Jeffrey A. Ludrof, president and CEO of the Erie Insurance Group in Erie, Pa., offered a similar view, saying the industry has a responsibility to help consumers learn from experiences such as 2005's hurricanes so that they can better understand and mitigate their exposures.

But Paula Rosput Reynolds, president and CEO of Seattle-based Safeco Corp., questioned the extent to which company CEOs could take the lead in that effort.

"It's not manifest to me that CEOs, per se, are deeply influential in terms of some of these matters," she said.

While the industry executives felt strongly about the ability of the private market to respond to natural catastrophes, they also emphasized the need for the federal government to maintain a role in addressing terrorism risk.

"I have a very strong belief that hurricanes are priceable and can be properly mitigated and monitored as opposed to something I believe cannot be, such as terrorism," said Swiss Re's Mr. Ozendo.

"Simply put, from a terrorism standpoint, you have finite capital responding to an infinite risk," Mr. Sullivan said, so there has to be some sort of federal backstop.
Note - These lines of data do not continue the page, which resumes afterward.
Surrogate-model predictions for real and hypothetical materials

RaTa(ScO4)2 [C2/m], Ra migration by the interstitial mechanism, charge: 2, path: the easiest; ML-r²SCAN on a learned potential's paths; migration energy: 0.9 eV
Ti<sub>2</sub>GaC [P6<sub>3</sub>/mmc, #194], carbon diffusion via vacancies, path: the easiest; ML-r²SCAN on a learned potential's paths; migration energy: 3.5 eV
InAl<sub>3</sub>As<sub>4</sub> [P-43m, #215], migration of the aluminum interstitial, ion charge: 3, path: the easiest; ML-r²SCAN on a learned potential's paths; migration energy: 1.4 eV
MnSn<sub>12</sub> [Im-3, #204], migration of the tin interstitial, path: the easiest; ML-r²SCAN on a learned potential's paths; migration energy: 0.3 eV
V2S5 [C2/c], S migration by the vacancy mechanism, charge: -2, path: the easiest; ML-HSE06 on a learned potential's paths; migration energy: 0.7 eV
LaTiO3 [Pnma], Ti migration by the vacancy mechanism, charge: 2, path: the easiest; ML-HSE06 on a learned potential's paths; migration energy: 1.9 eV
Rb2Zn2CdO4 [P4/nmm], O migration by the interstitial mechanism, charge: -2, path: the easiest; ML-HSE06 on a learned potential's paths; migration energy: 1.0 eV
ScPtAs [F-43m, #216], scandium diffusion via vacancies, path: the easiest; ML-r²SCAN on a learned potential's paths; migration energy: 2.2 eV
Mn2Cr4W3O15 [P1], O migration by the vacancy mechanism, charge: 2, path: the easiest; ML-r²SCAN+U on a learned potential's paths; migration energy: 1.1 eV
Hf<sub>15</sub>ReO<sub>32</sub> [P1, #1], migration of the oxygen interstitial, ion charge: 1, path: the easiest; ML-HSE06 on a learned potential's paths; migration energy: 1.1 eV
Na<sub>2</sub>SiS<sub>3</sub> [Cmc2<sub>1</sub>, #36], sodium diffusion via vacancies, ion charge: 1, path: the easiest; ML-r²SCAN on a learned potential's paths; migration energy: 0.3 eV
Ti<sub>3</sub>SnO<sub>8</sub> [P2, #3], oxygen diffusion via vacancies, ion charge: -2, path: the easiest; ML-r²SCAN on a learned potential's paths; migration energy: 1.4 eV
BaCa<sub>2</sub>O<sub>3</sub> [R-3, #148], oxygen diffusion via vacancies, ion charge: -2, path: the easiest; ML-HSE06 on a learned potential's paths; migration energy: 0.8 eV
NaBa4Pu3O12 [C2/m], O migration by the vacancy mechanism, charge: -2, path: the easiest; ML-r²SCAN+U on a learned potential's paths; migration energy: 0.6 eV
MnV2O6 [C2/c], O migration by the vacancy mechanism, charge: -2, path: the easiest; ML-HSE06 on a learned potential's paths; migration energy: 0.6 eV
BaGa<sub>2</sub>GeTe<sub>5</sub> [Pc, #7], barium diffusion via vacancies, ion charge: 2, path: the easiest; ML-HSE06 on a learned potential's paths; migration energy: 1.3 eV
FeP2O6 [Pbcn], O migration by the vacancy mechanism, charge: -2, path: the easiest; ML-r²SCAN+U on a learned potential's paths; migration energy: 0.9 eV
hafnium monosilicide (HfSi) [Pnma, #62], migration of the silicon interstitial, path: the easiest; ML-r²SCAN on a learned potential's paths; migration energy: 0.9 eV
CaNb2O6 [Pnma], Ca migration by the vacancy mechanism, charge: 2, path: the easiest; ML-r²SCAN on a learned potential's paths; migration energy: 3.0 eV
ruthenium monosilicide (RuSi) [Cmcm, #63], migration of the silicon interstitial, path: the easiest; ML-r²SCAN on a learned potential's paths; migration energy: 1.0 eV
zinc fluoride (ZnF<sub>2</sub>) [P4<sub>2</sub>/mnm, #136], zinc diffusion via vacancies, ion charge: 2, path: the easiest; ML-r²SCAN on a learned potential's paths; migration energy: 0.8 eV
Ag<sub>3</sub>Sc<sub>5</sub>O<sub>12</sub> [Ia-3d, #230], silver diffusion via vacancies, ion charge: 3, path: the easiest; ML-HSE06 on a learned potential's paths; migration energy: 1.3 eV
Al<sub>9</sub>Ga<sub>4</sub>Sb<sub>13</sub> [Pnma, #62], migration of the aluminum interstitial, ion charge: 3, path: the easiest; ML-HSE06 on a learned potential's paths; migration energy: 0.7 eV
GeSi [R-3m, #166], silicon diffusion via vacancies, path: the easiest; ML-HSE06 on a learned potential's paths; migration energy: 0.6 eV
LaY<sub>3</sub>Te<sub>6</sub> [P2<sub>1</sub>/m, #11], lanthanum diffusion via vacancies, ion charge: 3, path: the easiest; ML-HSE06 on a learned potential's paths; migration energy: 1.4 eV
Ba<sub>6</sub>AuIn<sub>2</sub> [P4<sub>2</sub>/mnm, #136], migration of the barium interstitial, path: the easiest; ML-r²SCAN on a learned potential's paths; migration energy: 0.2 eV
Ba<sub>2</sub>Sr<sub>3</sub>O<sub>5</sub> [P-1, #2], oxygen diffusion via vacancies, ion charge: -2, path: the easiest; ML-HSE06 on a learned potential's paths; migration energy: 0.9 eV
Fr<sub>2</sub>HgSe<sub>2</sub> [Pbam, #55], mercury diffusion via vacancies, ion charge: 1, path: the easiest; ML-r²SCAN+rVV10 on a learned potential's paths; migration energy: 0.7 eV
RuSn<sub>2</sub> [I4/mcm, #140], ruthenium diffusion via vacancies, path: the easiest; ML-r²SCAN on a learned potential's paths; migration energy: 1.9 eV
Mg<sub>2</sub>N [R-3m, #166], migration of the magnesium interstitial, path: the easiest; ML-r²SCAN+rVV10 on a learned potential's paths; migration energy: 0.6 eV
Ba2FeS3 [Pnma], Fe migration by the interstitial mechanism, charge: 2, path: the easiest; ML-HSE06 on a learned potential's paths; migration energy: 0.9 eV
NaGaSe<sub>2</sub> [I-42d, #122], migration of the gallium interstitial, ion charge: 1, path: the easiest; ML-r²SCAN on a learned potential's paths; migration energy: 0.4 eV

Looking at various other challenges facing their companies, Brian M. Storms, chairman and CEO of Marsh Inc. in New York said that from a broker's perspective, "Our challenges are really focused around our clients, more than ever."

His company is focused on the value chain between the insurer and the buyer and how the broker provides value to the transaction, he said, adding that these days, Marsh brokers often aren't talking to the risk manger, but instead to "the C suite," and the company needs to reposition itself to address that change.
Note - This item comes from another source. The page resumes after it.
According to ML-r2SCAN, Hf2 Te2 W1 [I4/mmm] (remark: without LO-TO splitting) has a top zone-centre optical mode of 203 cm-1. According to ML-r2SCAN, Gd1 O7 Sc1 Ta1 Y1 [Imma] (remark: without LO-TO splitting) has a top zone-centre optical mode of 835 cm-1. According to ML-r2SCAN+rVV10, KAl(NH2)4 [P4/n] (remark: without LO-TO splitting) has a top zone-centre optical mode of 3710 cm-1. At the ML-r2SCAN level, Cu1 F2 O2 Sr2 [I4/mmm] (remark: without LO-TO splitting) shows a top zone-centre optical mode of 510 cm-1. According to ML-r2SCAN, Al1 F1 Se1 [P4_2/mmc] (remark: without LO-TO splitting) has a top zone-centre optical mode of 570 cm-1. According to ML-r2SCAN, Al3 Ni3 Si4 [Im-3m] (remark: without LO-TO splitting) has a top zone-centre optical mode of 409 cm-1. At the ML-r2SCAN+U level, Ir1 K2 O3 Po1 S3 [I-4m2] (remark: without LO-TO splitting) shows a top zone-centre optical mode of 917 cm-1. According to ML-r2SCAN, O8 Ra3 Si2 Sr1 [C2/c] (remark: without LO-TO splitting) has a top zone-centre optical mode of 957 cm-1. At the ML-HSE06+D3 level, As1 Ir1 S3 [Pnma] (remark: without LO-TO splitting) shows a top zone-centre optical mode of 426 cm-1. According to ML-r2SCAN, Ag4 Cd1 Cu3 F12 [P1] (remark: without LO-TO splitting) has a top zone-centre optical mode of 499 cm-1. According to ML-r2SCAN, Cr1 O3 [Fd-3m] (remark: without LO-TO splitting) has a top zone-centre optical mode of 1091 cm-1. At the ML-r2SCAN+rVV10 level, Mn1 S8 Zr3 [R-3m] (remark: without LO-TO splitting) shows a top zone-centre optical mode of 346 cm-1. At the ML-r2SCAN+rVV10 level, Mg3 Se4 Si1 [P6_3mc] (remark: without LO-TO splitting) shows a top zone-centre optical mode of 388 cm-1. At the ML-r2SCAN level, Lu5 Si4 [Cmmm] (remark: without LO-TO splitting) shows a top zone-centre optical mode of 381 cm-1. According to ML-r2SCAN, Mn1 S3 Zn2 [Cc] (remark: without LO-TO splitting) has a top zone-centre optical mode of 325 cm-1. At the ML-r2SCAN level, O2 Se1 Sm2 [P-3m1] (remark: without LO-TO splitting) shows a top zone-centre optical mode of 436 cm-1. According to ML-HSE06, Al2In3GaN6 [P21/m] (remark: without LO-TO splitting) has a top zone-centre optical mode of 759 cm-1. According to ML-r2SCAN+rVV10, K3Al6Br14Cl7 [I-42d] (remark: without LO-TO splitting) has a top zone-centre optical mode of 509 cm-1. At the ML-r2SCAN level, B5 Co6 F3 O15 [P6_3/m] (remark: without LO-TO splitting) shows a top zone-centre optical mode of 1413 cm-1. According to ML-r2SCAN, K1 Na1 Nd1 O5 Sb1 [P4/nmm] (remark: without LO-TO splitting) has a top zone-centre optical mode of 743 cm-1. At the ML-r2SCAN level, Ge1 O20 Sb12 [I23] (remark: without LO-TO splitting) shows a top zone-centre optical mode of 750 cm-1. According to ML-r2SCAN, Ti3Nb3SiGe [P63/mmc] (remark: without LO-TO splitting) has a top zone-centre optical mode of 373 cm-1. According to ML-r2SCAN+U+rVV10, Cr3 O8 W1 [P-1] (remark: without LO-TO splitting) has a top zone-centre optical mode of 825 cm-1. At the ML-r2SCAN+U+rVV10 level, Ca1 K4 Ni1 O4 [I4/mmm] (remark: without LO-TO splitting) shows a top zone-centre optical mode of 669 cm-1. According to ML-r2SCAN+rVV10, Cs2 Mn1 Sn1 Te4 [Fddd] (remark: without LO-TO splitting) has a top zone-centre optical mode of 214 cm-1. At the ML-r2SCAN level, Ir3O3S [R-3] (remark: without LO-TO splitting) shows a top zone-centre optical mode of 670 cm-1. According to ML-r2SCAN, NiZr(BO3)2 [Pmc21] (remark: without LO-TO splitting) has a top zone-centre optical mode of 1269 cm-1. At the ML-r2SCANh level, Ti3GeO8 [P21/c] (remark: without LO-TO splitting) shows a top zone-centre optical mode of 841 cm-1. According to ML-r2SCANh, SrMg2Al2N4 [Cm] (remark: without LO-TO splitting) has a top zone-centre optical mode of 788 cm-1. According to ML-r2SCAN+rVV10, La2 N1 [R-3m] (remark: without LO-TO splitting) has a top zone-centre optical mode of 349 cm-1. At the ML-HSE06 level, Dy4 O14 Pt1 Ti3 [P1] (remark: without LO-TO splitting) shows a top zone-centre optical mode of 790 cm-1. At the ML-r2SCAN level, As1 Ba3 Mn4 Pr8 Te20 [Ccce] (remark: without LO-TO splitting) shows a top zone-centre optical mode of 219 cm-1.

On the subject of those buyers' focus, Mr. Storms said he thinks they aren't solely concerned about price. "I would have to say that while rate is a factor, that's not really the issue," he said, adding that commercial buyers are more interested in the insurer's financial strength and the company's claims paying ability and speed of paying claims.

Adding fiscal muscle

James J. Schiro, CEO of Switzerland-based Zurich Financial Services, said that despite last year's performance, insurers still have considerable work to do in strengthening the industry's financial position.

He noted that insurers are competing for capital with other industries that have a higher return on equity, so despite the industry's strong performance in 2006, strengthening the industry's returns must remain a priority. "We need to maintain discipline, Mr. Schiro said, adding that the industry also needs to better know its customers and improve distribution.

Mr. Ozendo stressed that reinsurers haven't enjoyed the same results as insurers. Reinsurers, he said, have to get better at "volatility management." In addition, "The industry's also challenged with cost management issues," he said, "Our challenge is to be more cost-effective and be able to pass that on to customers."

On the personal lines front, Mr. Mullaney said he's concerned about attempts to "commodify the business."

Ms. Reynolds, meanwhile, said she thinks the industry needs to learn how to communicate with consumers. "We live in a world of consumer empowerment," she said, yet the industry does not know the language consumers expect to have spoken to them.

Marc Racicot, president of the Washington-based American Insurance Assn., moderated the View from the Inside Looking Out panel.